= TASK TO CARRY OUT =
According to the text below on the ZFS ZIL, which global tuneable variable sets the division point between writing an extra copy of the data to the journal and pushing it directly to its final location? Please give only its name.

= DOCUMENT EXTRACT =
__________________________________________________
Wandering Thoughts archives

2013-07-11

The ZFS ZIL's optimizations for data writes

In yesterday's entry on the ZIL I mentioned that the ZIL has some clever optimizations for large write()s. To understand these (and some related ZFS filesystem properties), let's start with the fundamental problem.

A simple, straightforward filesystem journal simply includes a full copy of each operation or transaction that it's recording. Many of these full copies will be small (for metadata operations like file renames), but for data writes you need to include the data being written. Now suppose that you are routinely writing a lot of data and then fsync()'ing it. This will wind up with the filesystem writing two copies of that large data, one copy recorded with the journal and then a second copy written to the actual live filesystem. This is inefficient and worse, it costs you both disk seeks (between the location of the journal and the final location of data) and write bandwidth.

Because ZFS is a copy-on-write filesystem where old data is never overwritten in place, it can optimize this process in a straightforward way. Rather than putting the new data into the journal it can directly write the new data to its final (new) location in the filesystem and then simply record that new location in the journal. However, this is now a tradeoff; in exchange for not writing the data twice you're forcing the journal commit to wait for a separate (and full) data write, complete with an extra seek between the journal and the final location of the data. For sufficiently small amounts of data this tradeoff is not worth it and you're better off just writing an extra copy of the data to the journal without waiting. In ZFS, this division point is set by the global tuneable variable zfs_immediate_write_sz. Data writes larger than this size will be pushed directly to their final location and the ZIL will only include a pointer to it.
__________________________________________________
= INFORMATION =
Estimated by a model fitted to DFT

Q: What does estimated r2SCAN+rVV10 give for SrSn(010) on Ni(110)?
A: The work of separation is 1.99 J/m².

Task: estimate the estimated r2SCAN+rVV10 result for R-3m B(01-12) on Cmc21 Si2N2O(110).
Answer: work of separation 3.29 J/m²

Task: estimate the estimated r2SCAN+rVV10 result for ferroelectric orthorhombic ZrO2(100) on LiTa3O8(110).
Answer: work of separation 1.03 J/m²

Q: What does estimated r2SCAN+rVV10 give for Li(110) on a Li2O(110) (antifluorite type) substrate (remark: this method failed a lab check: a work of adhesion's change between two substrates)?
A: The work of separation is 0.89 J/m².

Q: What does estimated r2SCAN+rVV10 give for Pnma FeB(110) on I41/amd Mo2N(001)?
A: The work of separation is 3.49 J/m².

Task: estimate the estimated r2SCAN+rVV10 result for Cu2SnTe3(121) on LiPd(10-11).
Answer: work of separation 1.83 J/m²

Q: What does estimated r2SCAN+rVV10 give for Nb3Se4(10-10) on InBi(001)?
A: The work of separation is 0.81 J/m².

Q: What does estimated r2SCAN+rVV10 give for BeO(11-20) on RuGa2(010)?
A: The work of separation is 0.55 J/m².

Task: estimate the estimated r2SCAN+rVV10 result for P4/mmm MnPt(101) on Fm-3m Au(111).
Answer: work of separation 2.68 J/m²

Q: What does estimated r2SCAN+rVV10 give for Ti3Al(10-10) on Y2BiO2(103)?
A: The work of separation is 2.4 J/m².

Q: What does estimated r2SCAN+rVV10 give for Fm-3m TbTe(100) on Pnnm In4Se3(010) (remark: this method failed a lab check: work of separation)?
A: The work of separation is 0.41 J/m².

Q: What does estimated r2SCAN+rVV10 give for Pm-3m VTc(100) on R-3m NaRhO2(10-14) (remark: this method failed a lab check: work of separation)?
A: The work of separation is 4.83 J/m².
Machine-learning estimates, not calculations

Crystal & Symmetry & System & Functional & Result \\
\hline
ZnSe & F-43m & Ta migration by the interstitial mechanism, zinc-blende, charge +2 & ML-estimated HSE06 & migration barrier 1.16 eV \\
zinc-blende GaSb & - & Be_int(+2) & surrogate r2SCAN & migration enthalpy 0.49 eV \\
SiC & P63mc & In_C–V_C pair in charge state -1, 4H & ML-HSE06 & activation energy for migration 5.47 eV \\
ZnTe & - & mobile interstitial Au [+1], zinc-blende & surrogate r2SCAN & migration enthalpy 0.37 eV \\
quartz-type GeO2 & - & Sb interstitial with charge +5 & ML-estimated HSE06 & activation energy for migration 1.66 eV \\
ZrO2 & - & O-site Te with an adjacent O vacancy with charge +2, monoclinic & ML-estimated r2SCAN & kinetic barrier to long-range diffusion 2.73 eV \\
__________________________________________________
= OUTPUT OF THE EXERCISE =
zfs_immediate_write_sz